Author: Kevin Davis
Very often Rebound is mistaken for a thermal battery, which I suppose is a reasonable misunderstanding seeing as we A) leverage ice generated during off-peak hours and B) can mitigate peak demand charges.
However, what we’ve actually developed is an entirely new high capacity cooling cycle, something that hasn't been done since the early 20th century.  And its important to point out the distinctions. First though, some context.
In a sector with fairly trivial innovation, thermal battery development is one area that has gained a lot of attention over the last 10 years. With that attention has come improvements. What arguably started with Calmac almost four decades ago led to Ice Energy in 2003 and now Axiom Exergy in 2014. Companies like Buco, Baltimore Air Coil and Viking Thermal Solutions also have thermal battery products.
However, while these batteries add value mitigate peak energy expenses, they still leverage legacy, compression-based refrigeration equipment to produce the stored cooling capacity. And this is where Rebound and thermal batteries diverge.
Our team thrives on solving complex thermofluid challenges. One of the biggest, if not the biggest, challenges facing the refrigeration industry is how to develop a reliable, economically practical alternative to legacy, compression-based cooling. In developing IcePoint®, we indeed wanted to leverage ice storage, but our focus wasn’t isolated to shifting electricity purchases. Instead we set out to invent an entirely new cooling cycle, which is exactly what we are commercializing.
Rebound is currently operating the first commercially-deployed, closed loop, freeze point suppression cycle in the world. In fact, in the few days prior to publishing this article, 4200 lbs. of strawberries were frozen by IcePoint’s pilot system. So while words about IcePoint’s novelty might not mean much to the majority of readers, the primary take away is that this is the first step to reshaping how the world produces cooling.
The short, general comparison:
The longer, detailed comparison:
Thermal batteries use a single solution that goes through a freeze-thaw cycle, repetitively, to first store thermal energy and then utilize it. This single solution has a freeze point between -10°F and 10°F.
IcePoint® uses two different materials, which are mixed and then separated. The only material that is ever frozen is pure water, which has a freeze point of 32°F.
Thermal batteries use legacy, compression-based equipment to freeze their mixture at temperatures as low as -10°F. This low temperature means the legacy equipment must work harder at an efficiency about 1.5-2X lower than if they were freezing their mixtures at 32°F. This, in combination with heat gains during the storage process, lead to a round trip efficiency comparable to other batteries of about 80%.
IcePoint® also uses legacy equipment to freeze its water, but at much higher efficiency because freezing occurs at 32°F. Due to the mixing step that leverages freeze point suppression and the separation step that leverages high efficiency nanofiltration, IcePoint® provides cooling at 35% greater efficiency.
Heat Exchange Surface Area
Most thermal batteries use ice-on-coil configurations meaning that there is a heat transfer fluid flowing through their mixture in tubes that both freeze the mixture and extract the energy from it for deployment.
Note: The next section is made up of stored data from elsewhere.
First-principles data

We ran rMS-RPBEl on Mg2ZrRh (110) (P4mm, #99) (9.2 Å thin film) (remark: doubtful: it includes the strain energy of another functional's geometry) and found that its surface energy is 1.18 J/m2.

When a substitutional aluminum impurity at the zinc site in Cu2ZnSnO4 (C2/m, #12) (site fraction 1/4) is calculated with SevenNet-l3i5 (machine-learned potential), the substitution energy is -3.29 eV.

When neutral francium on the rubidium site in FrRb2Br3 (P-3m1, #164) (supercell size: 24 atoms, reference: pure elements) is calculated with HSE06 (remark: doubtful: it includes the strain energy of another functional's geometry), the E_form is 0.19 eV.

We ran r2SCAN on the (101) surface of Sc5CuZn4 (P4/mmm) (9.6 Å film) and found that its average nearest-neighbor distance is 2.771 angstrom, its geometric slab thickness excluding atomic radii is 9.246 angstrom and its shortest interatomic distance is 2.635 angstrom.

We ran HSE06 on a substitutional vanadium impurity at the zirconium site in Ruddlesden-Popper Ba2ZrO4 (I4/mmm, #139) (site fraction 1/5) and found that its calculated energy of the lowest unoccupied state relative to the highest occupied state is 3.235 eV, its M_tot per cell is 1 Bohr magnetons and its largest single-site spin moment (m_max) is 0.855 Bohr magnetons.

When PtNi2Cu3 (R-3m, #166) is calculated with MACE-MPA-0 (machine-learned potential), the isotropic shear modulus μ (Hill approximation) is 60.38 GPa, the Young's modulus (Voigt–Reuss–Hill average) is 161.2 GPa, the second-order elastic constant C11 is 266.7 GPa, the second-order elastic constant C12 is 139.8 GPa, the second-order elastic constant C13 is 93.89 GPa and the second-order elastic constant C33 is 278.0 GPa.

We ran G0W0+BSE on BeNaAgSiSe4 (I-4, #82) and found that its real part of the complex refractive index at 589 nm with excitonic effects is 2.703.

When a neutral arsenic vacancy in H2MnAsO5 (C2/c, #15) (supercell of 36 atoms) is calculated with SCAN+rVV10 (remark: not the ground state; doubtful), the calculated largest energy gap near the Fermi level is 1.150 eV and the calculated energy of the lowest unoccupied state relative to the highest occupied state is 1.150 eV.

When scheelite-type YAsO4 is calculated with AM05 (remark: doubtful: it includes the strain energy of another functional's geometry), the E_form is -2.35 eV atom⁻¹.

We ran r2SCAN+rVV10 on a substitutional copper impurity at the magnesium site in MgLa2MnO6 (R-3, #148) (site fraction 1/4) and found that its M_tot per cell is 13 Bohr magnetons and its largest single-site spin moment (m_max) is 2.588 Bohr magnetons.

We ran PBEsol on K2MnReF12 (R-3m, #166) and found that its E_form is -2.39 eV atom⁻¹.

When La3Pt4Ge2 (C2/m, #12) is calculated with r2SCAN, the lattice parameter a is 11.31 angstrom, the lattice parameter b is 4.337 angstrom, the c-axis lattice parameter is 8.703 angstrom, the crystal density is 10.82 g/cm³, the average nearest-neighbor distance is 2.697 angstrom and the conventional unit-cell parameter β is 105.2 deg.

When SrCu2Se2 (11-20) (P-3m1, #164) (8.2 Å thin film) is calculated with TASK, the calculated band gap is 2.02 eV.

When V4WRu (Cmmm, #65) is calculated with PBEsol, the lowest q = 0 optical phonon frequency ν_opt (minus sign if imaginary) is 180.9 cm⁻¹.

When Ti3MoC4 (I4/mmm, #139) is calculated with PBEsol, the mean atomic volume is 9.9 Å3/atom.

We ran MACE-MPA-0 (machine-learned potential) on Cu3NiTeSe3 (R3m, #160) and found that its mean atomic volume is 22.5 Å3/atom.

Calculated properties

compound  system  functional  remark  result
Cl-terminated Si0.5Ge0.5(100)-(2×1) with one Cl per dimer atom  etch step (*Ge)2(*GeCl)SiCl + HCl(g) → (*Ge)2SiCl2 + *GeHCl (HCl breaking the Si-Ge dimer bond), site: Si, initial bonds: Cl 2.04 Å, Ge 2.38 Å, Ge 2.39 Å, Ge 2.46 Å, bond broken: 2.46 Å, cell area: 1.22 nm²  r²SCAN+rVV10  one random arrangement of the alloy  change in zero-point energy from the adsorbed reactant to the transition state -0.07 eV; zero-point energy correction to the TS energy with respect to the isolated reactants -0.04 eV; ZPE(adsorbed reactant state) − ZPE(separated reactants) 0.03 eV; ΔZPE of reaction, from isolated reactants to product 0.06 eV
α-cristobalite SiO2(101) with 4.9 single silanols per nm²  reaction O-Ta(NMe2)4* + H → O-Ta(NMe2)3* + HNMe2 (ligand's removal by a hydrogen atom; following O-H* + Ta(NMe2)5 → O-Ta(NMe2)4* + HNMe2; the grafted Ta is bonded to one O of the surface), 1.63 nm² cell  r²SCAN+rVV10  an electron probably moves on adsorption; the surface has already gained unpaired spins  difference in zero-point energy between the transition state and the adsorbed state -0.02 eV; change in the pre-reaction adsorption energy on including ZPE 0.15 eV
(2×1) Si(100) with one fluorine atom chemisorbed on each atom of the surface dimers  etch step (*Si)2(*SiF)SiF + HCl(g) → (*Si)2SiClF + *SiHF (HCl breaking the Si-Si dimer bond), 1.18 nm² surface cell  r²SCAN+rVV10  -  change in zero-point energy from the adsorbed reactant to the transition state -0.05 eV; zero-point energy correction to the TS energy with respect to the isolated reactants -0.02 eV; ZPE(adsorbed reactant state) − ZPE(separated reactants) 0.04 eV; ΔZPE of reaction, from isolated reactants to product 0.07 eV
β-Si3N4(0001) surface with 6.0 NH2 groups and 6.0 NH groups per nm²  etch step (*N)2(*NH)Si(SH) + HF(g) + H2O(g) → (*N)2(*NH)SiF + H2O(g) + H2S(g) (HF replacing SH, with H2O as the proton's relay), 1.50 nm² surface cell  r²SCAN+rVV10  a lower adsorbed state, with the proton already passed, may exist  change in zero-point energy from the adsorbed reactant to the transition state -0.04 eV; ZPE correction to the coadsorption energy of both molecules before reaction 0.19 eV
chlorinated monoclinic HfO2(-111) at 2.3 terminal plus 6.9 bridging Cl per nm²  etch step *HfCl3 + HCl(g) → *HfCl3-Cl + H (on 1 O) (HCl splitting its H-Cl bond), 1.31 nm² surface cell  r²SCAN+rVV10  includes the strain of a crowded layer  ZPVE correction to the activation barrier from the adsorbed state -0.04 eV; ZPE correction to the transition-state energy (vs. separated reactants) 0.00 eV; ZPE contribution to the adsorption energy of the unreacted adsorbed state 0.04 eV; ΔZPE of reaction (separated reactants → product) 0.14 eV
otherwise clean GaAs(111)A-2×2  reaction AsH3(g) + CH3* → AsH2* + CH4(g) (exchange with a surface group; the molecule's H atom bonds to the surface group's C atom, and the rest of the molecule stays on the surface) at a surface Ga atom, H adsorbed on a neighbouring As atom, 1.66 nm² slab cell  r²SCAN+rVV10  -  difference in zero-point energy between the transition state and the adsorbed state -0.07 eV; ZPE correction to the transition state energy, referenced to the separated reactants -0.02 eV; change in the pre-reaction adsorption energy on including ZPE 0.05 eV; change in the reaction energy on including ZPE, for separated reactants going to separated products 0.07 eV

As a result there is a limit to the amount of energy that is transferred to the heat transfer fluid at any given time.
IcePoint® has hundreds of times more surface area available for heat transfer because the solid (ice) is stored in direct contact with it’s own heat transfer fluid (freeze point suppressant) that can be pumped at dynamic flow rates to the facility, allowing for the bursts of cooling that add such significant value. No other low temperature cooling technology in the world offers this functionality.
Cost & Economic Value
Using ice-on-coil requires either large copper heat exchangers or secondary glycol loops both of which increase the cost per kWh. Additionally, thermal batteries only mitigate peak energy expenses limiting their value generation.
On a per kWh provided, IcePoint® is 45% less expensive than a thermal battery. Additionally, IcePoint’s ability to supply bursts of cooling and subsequent acceleration of blast freezing cycles boosts revenues for facilities, providing an enormous value add unattainable by batteries.
 Lower capacity cycles like magnetic refrigeration, thermos-acoustic, hot electron and thermoelectric have been invented with only the latter of those seeing any traction.